If you want executives to fund capability, measure capability. Here are outcome categories most senior leaders recognize immediately:

  1. Time-to-competence
    In critical roles.
  2. Error, rework, or quality incidents
    Tied to decision-making and execution.
  3. Manager effectiveness lift
    Coaching frequency/quality, performance conversation quality.
  4. Customer outcomes
    Where relevant (sentiment, resolution time, escalations)
  5. Bench readiness
    Internal mobility, succession, readiness-to-promote.

The goal isn't perfect attribution. It's credible stewardship: clear outcomes, measurable movement, and a transparent story of contribution.

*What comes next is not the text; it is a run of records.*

First-principles data

Q: What does PBE0-D3(BJ)//ωB97X-D3(BJ) give for the gas-phase oxidative addition Pt(CH2CHCH2)2 + NH3 → PtH(CH2CHCH2)2(NH2) (remark: the same calculation in ωB97M-V missed its lab check on activation energies)?
A: The activation enthalpy ΔH‡ at 298 K for the singlet pathway from isolated reactants is 171.6 kJ mol⁻¹.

Calculated properties

With r²SCAN, we obtain for TiPdGe (Pnma) (at 10 GPa) a mean density of states in a window of roughly ±0.4 eV centred on E_F of 0.372 states/eV per atom.

Calculations on In2Au4SbBi (Cmme) with GGA-PBEsol (remark: doubtful) yield a mean density of states in a window of roughly ±0.4 eV centred on E_F of 0.419 states/eV per atom.

Calculations on WMo2TiSe8 (P3m1) with GFN1-xTB (tight binding) (remark: doubtful: it relaxed to a cell whose proportions differ from the given one's by over 8%) yield a mean density of states in a window of roughly ±0.4 eV centred on E_F of 0.332 states/eV per atom.

With rSCAN, we obtain for FePbGe (Pbcm) a mean density of states in a window of roughly ±0.4 eV centred on E_F of 0.645 states/eV per atom, a spin polarization near the Fermi level of -31.95 % and a largest atomic spin magnetic moment of 2.679 Bohr magnetons.

Calculations on ordered Al0.25Ga0.75SnTe (Pm) with BEEF-vdW yield a mean density of states in a window of roughly ±0.4 eV centred on E_F of 0.122 states/eV per atom.

With GGA-PBEsol, we obtain for Co2FePtNi4Pd4 (P1) a mean density of states in a window of roughly ±0.4 eV centred on E_F of 1.219 states/eV per atom, a spin polarization near the Fermi level of -67.09 % and a largest atomic spin magnetic moment of 3.074 Bohr magnetons.

Calculations on ordered NbMo0.5W0.5S4 (Pmm2) with r2SCAN+D3(BJ) yield a mean density of states in a window of roughly ±0.4 eV centred on E_F of 0.461 states/eV per atom.

With SCAN, we obtain for Sn6GePb5 (P3m1) a mean density of states in a window of roughly ±0.4 eV centred on E_F of 0.245 states/eV per atom.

C14H8N4S2 (#14); r2SCAN+rVV10; formation enthalpy 0.1 eV/atom
AlCrSe3 (#36); r2SCAN+rVV10; electron band mass 0.92 m₀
Computed values

When Si2N2O (Cmc21) is measured, the volume is 11.70 Å³/atom (diffraction). SCAN gives Si2N2O (Cmc21) an atomic volume of 11.8 A^3/atom.
MACE-MPA-0 (machine-learned potential) gives Pb₂Si₃C₅ (C2) an atomic volume of 13.6 A^3/atom.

Simulation summary

crystal	space group	method	sizes of spin moments (with spin-orbit coupling, V) [μB]
Hf6VBi2	P-62m, no. 189	r²SCAN	0.69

Calculated properties

According to r2SCAN+rVV10, I4/mmm Y2BiO2(001) on P4/nmm WO3(001) has a minimum atom–atom distance between film and substrate of 2.51 Å and an interface dipole potential step ΔV of -1.59 eV.
At the r2SCAN+rVV10 level, the Fe (110)/MgO2H2 (0001) interface, lattice match 2 shows a minimum atom–atom distance between film and substrate of 2.42 Å and an interface dipole potential step ΔV of 1.39 eV.
At the r2SCAN+rVV10 level, Fm-3m Al(111) on Fm-3m CaF2(111) shows a minimum atom–atom distance between film and substrate of 1.93 Å and an interface dipole potential step ΔV of 1.25 eV.
At the r2SCAN+rVV10 level, the TiSe2 (0001)/BaTe (100) interface shows a minimum atom–atom distance between film and substrate of 3.39 Å and an interface dipole potential step ΔV of 0.964 eV.
At the r2SCAN+rVV10 level, Pmmn Cu3Sn(100) on F-43m AlP(110) shows a minimum atom–atom distance between film and substrate of 2.28 Å and an interface dipole potential step ΔV of 0.0917 eV.
At the r2SCAN+rVV10 level, P42/mnm CoGa3(111) on P63/mmc BN(0001) shows a minimum atom–atom distance between film and substrate of 3.29 Å and an interface dipole potential step ΔV of 0.581 eV.
At the r2SCAN+rVV10 level, P63/mmc Cr2AlC(0001) on F-43m AlSb(111)B, fit 2 shows a minimum atom–atom distance between film and substrate of 2.49 Å and an interface dipole potential step ΔV of -0.488 eV.
At the r2SCAN+rVV10 level, the Pt (100)/CdSiAs2 (110) interface shows a minimum atom–atom distance between film and substrate of 2.30 Å and an interface dipole potential step ΔV of 1.58 eV.
At the r2SCAN+rVV10 level, I4/mmm In(101) on Fm-3m Rb2PtCl6(111) shows a minimum atom–atom distance between film and substrate of 2.81 Å and an interface dipole potential step ΔV of -0.970 eV.
At the r2SCAN+rVV10 level, the NbIr (101)/CaO (100) interface shows a minimum atom–atom distance between film and substrate of 2.05 Å and an interface dipole potential step ΔV of 2.50 eV.
At the r2SCAN+rVV10 level, P6/mmm LaGa2(10-12) on Fm-3m LiH(100) shows a minimum atom–atom distance between film and substrate of 2.60 Å and an interface dipole potential step ΔV of 0.506 eV.
According to r2SCAN+rVV10, the Ag (110)/BaMgF4 (010) interface, lattice match 2 has a minimum atom–atom distance between film and substrate of 2.49 Å and an interface dipole potential step ΔV of 0.717 eV.
At the r2SCAN+rVV10 level, Fm-3m Ag(100) on P4mm BaTiO3(100) shows a minimum atom–atom distance between film and substrate of 2.39 Å and an interface dipole potential step ΔV of 0.0472 eV.
According to r2SCAN+rVV10, the hexagonal Co (10-11)/CaO (100) interface has a minimum atom–atom distance between film and substrate of 2.01 Å and an interface dipole potential step ΔV of 2.37 eV.
At the r2SCAN+rVV10 level, the Ta2B (001)/LiOH (001) interface shows a minimum atom–atom distance between film and substrate of 2.13 Å and an interface dipole potential step ΔV of 4.29 eV.
At the r2SCAN+rVV10 level, Im-3m W(100) on Fm-3m NaBr(100) shows a minimum atom–atom distance between film and substrate of 2.87 Å and an interface dipole potential step ΔV of 2.36 eV.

First-principles data

DFT-PBEsol predicts that LiCd2GaS4 (I-42m) has a static dielectric constant of 8.8.
hybrid DFT (HSE06) predicts that Cd<sub>6</sub>Te<sub>5</sub>Se (Cm) (biaxial ε<sub>∥</sub> = +2.25%, (010) plane) has a longest distance from Se to its first shell of neighbours of 2.737 Å and a strain normal to the (010) plane of -1.977 %.
r2SCAN+D4 predicts that Be<sub>2</sub>Zn<sub>3</sub>Se<sub>4</sub>Te (R3m) (under biaxial strain of -3% in the (11-20) plane, other dimensions fixed) has an energy relative to the unstrained cell of 21.15 meV/atom and a mean in-plane stress, positive in tension of -5.618 GPa.
DFT (r2SCAN) predicts that CrAu<sub>4</sub> (I4/m) (remark: not the ground state) has a density of 16.29 g/cm³, a mean distance to the nearest neighbour of 2.868 Å, a lattice constant a of 6.477 Å, a lattice constant c of 4.083 Å and a mean distance from the Cr site to its 12 nearest neighbours of 2.886 Å.
TPSS predicts that Rh<sub>2</sub>Zr<sub>3</sub>Cd (Fmmm) (lattice parameters set to Rh<sub>2</sub>CdIn<sub>3</sub> values) has a density of states within about 0.2 eV of the Fermi level of 0.894 states/eV per atom.
PBE0 predicts that BaPdTe (Cmcm) has a volume of 29.3 Å³/atom.
r2SCAN+SOC gives HfZn<sub>3</sub> (I4/mmm) a volume of 15.7 Å³/atom.
PET-MAD-S 1.6 (machine-learned potential) predicts that CaSnSe<sub>2</sub> (P4/mmm) has a lowest optical phonon at the zone centre (negative if imaginary) of -51.33 cm⁻¹.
First-principles data

At the r²SCAN level, InSe: monolayer InSe with 3 S added and 1 Se removed, structure 7a15b4 shows a ΔE vs. initial structure of -2.53 eV.
At the r²SCAN level, the (111) surface of BaNiGa2 (space group Cmcm) (no spin) shows an electron work function of 2.85 eV.
According to r²SCAN, Sr3H12B2 (space group C2/m) has a cell volume per atom of 11.2 Å3/atom.
At the r²SCAN+rVV10 level, TiInSBr5 (space group P2/m) (orbitals: Br In S Ti) shows a relative In-p weight at the conduction band edge of the isolated layer of 0.0 %, a S s contribution to the monolayer conduction band minimum of 0.0 %, a relative S-p weight at the conduction band edge of the isolated layer of 0.0 %, a Ti s contribution to the monolayer conduction band minimum of 0.0 % and a Ti d character at the conduction band minimum of the free-standing monolayer of 85 %.
At the r²SCAN+rVV10 level, the thorium silicide Th3Si5 (space group P-62m) shows a mass density of 8.01 g/cm³, a cohesive energy per atom of 6.08 eV per atom and a N(E_F) of 0.564 per eV per atom. In experiments on Th3Si5 (hexagonal, P6/mmm), the density is 7.91 g/cm³ (theoretical (X-ray) density).
At the VASP (r²SCAN) level, GaAs doped with silicon to a concentration of 4×10¹⁴ cm⁻³ at a strain of +0.15% shows a BE of 27.8 meV, a √⟨r²⟩ of 3.74 nm and a freeze-out temperature T_f of 50.6 K.
According to r²SCAN, BeCa2Ge2O7 (space group P-421m) has an enthalpy of formation of -2.61 eV per atom.
According to r²SCAN+rVV10, BN (space group Fmm2) has a mass density of 2.32 g/cm³ and a formation energy ΔE_cp relative to the most competing phases of -1248 meV/atom. Experimentally, BN (hexagonal B12) has a density of 2.25 g/cm³ (X-ray density).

zirconium platinum sulfide (ZrPtS$_4$) (P2/m, #10), -0.75% biaxial strain in the (100) plane
functional: HSE06@PBE
calculated band gap: 1.33 eV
Simulation summary

* Rh2O3(100)/Ba4As2O(001) interface: r2SCAN+rVV10 with HSE06 band edges valence offset (film less substrate) -0.863 eV, conduction offset (film less substrate) 0.568 eV
* RbTbS2(10-14)/trigonal SiO2(10-10) interface: r2SCAN+rVV10 with HSE06 band edges (remark: 4f levels left out) valence offset (film less substrate) 4.31 eV, conduction offset (film less substrate) -0.430 eV
* MgF2(100)/CuRhO2(01-12) interface: r2SCAN+rVV10 with HSE06 band edges valence offset (film less substrate) -5.09 eV, conduction offset (film less substrate) 2.25 eV
* Si(100)/NaBr(100) interface: r2SCAN+rVV10 with HSE06 band edges valence offset (film less substrate) 3.08 eV, conduction offset (film less substrate) -1.14 eV
* YBO3(100)/CuGaS2(110) interface: r2SCAN+rVV10 with HSE06 band edges valence offset (film less substrate) -3.15 eV, conduction offset (film less substrate) 1.79 eV
* zinc-blende BN(110)/TiO2(110) (P4_2/mnm) interface: r2SCAN+rVV10 with HSE06 band edges valence offset (film less substrate) 0.810 eV, conduction offset (film less substrate) 3.23 eV
* Mg2SiO4(100)/AlN(10-10) interface: r2SCAN+rVV10 with HSE06 band edges valence offset (film less substrate) -1.56 eV, conduction offset (film less substrate) -0.418 eV
* MgGeO3(110)/Ca2SnO4(111) interface: r2SCAN+rVV10 with HSE06 band edges valence offset (film less substrate) -0.0506 eV, conduction offset (film less substrate) 0.0603 eV
* NaCl(100)/t-ZrO2(001) interface: r2SCAN+rVV10 with HSE06 band edges valence offset (film less substrate) 0.895 eV, conduction offset (film less substrate) 1.89 eV
* P-4m2 InGaP2(112) [zincblende (110)] on I-42d CuGaSe2(110), fit 2: r2SCAN+rVV10 with HSE06 band edges valence offset (film less substrate) -0.0562 eV, conduction offset (film less substrate) 0.361 eV
* AlN(11-20)/CdP2(100) interface: r2SCAN+rVV10 with HSE06 band edges valence offset (film less substrate) -1.69 eV, conduction offset (film less substrate) 1.84 eV
* Cs2O(0001)/rhombohedral InSe(0001) interface: r2SCAN+rVV10 with HSE06 band edges valence offset (film less substrate) 1.04 eV, conduction offset (film less substrate) 2.19 eV
* P21/c La2Si2O7(001) on P42/mnm MgF2(101): r2SCAN+rVV10 with HSE06 band edges valence offset (film less substrate) 2.96 eV, conduction offset (film less substrate) 0.282 eV
* TlErS2(0001)/AlInP2(100) [zincblende (110)] interface: r2SCAN+rVV10 with HSE06 band edges (remark: 4f levels left out) valence offset (film less substrate) 0.716 eV, conduction offset (film less substrate) 0.342 eV
* Ba3As14(010)/AgInS2(110) interface: r2SCAN+rVV10 with HSE06 band edges valence offset (film less substrate) 0.328 eV, conduction offset (film less substrate) 0.632 eV
* CaPtF6(11-20)/CsF(100) interface: r2SCAN+rVV10 with HSE06 band edges valence offset (film less substrate) -1.51 eV, conduction offset (film less substrate) -4.21 eV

From Tool Adoption To Ecosystem Resilience

A quieter hallucination is emerging: "If we pick the right AI platform, we'll be future-proof." In reality:

  1. The market will consolidate.
  2. Tools will change quickly.
  3. Regulation and ethical expectations will tighten.
  4. Budgets will keep shrinking.

Resilience is the strategy:

  1. Design learning data models and processes that are portable and tool-agnostic.
  2. Keep ownership of core capability frameworks and success measures.
  3. Build internal AI literacy so you can evaluate, switch, and orchestrate tools rather than becoming dependent on one vendor.

A function anchored on clear human capabilities can move across tools without losing itself. A function anchored on a platform is one procurement decision away from irrelevance.

The Leadership Challenge For L&D In The AI Era

AI is forcing a choice. L&D can double down on the illusion—more content, more features, more "AI-powered" labels—or use this moment to tell the truth:

  1. Information access is not capability.
  2. Content output is not performance change.
  3. Automation doesn't eliminate the need for judgment; it increases it.

The L&D functions that win in the age of AI won't be the ones producing the most assets. They'll be the ones that can clearly define—and measurably grow—the human capabilities that no model can replace. If your learning strategy can't name the few capabilities it is strengthening—and show evidence they're improving—AI will make you faster at producing work the business no longer funds.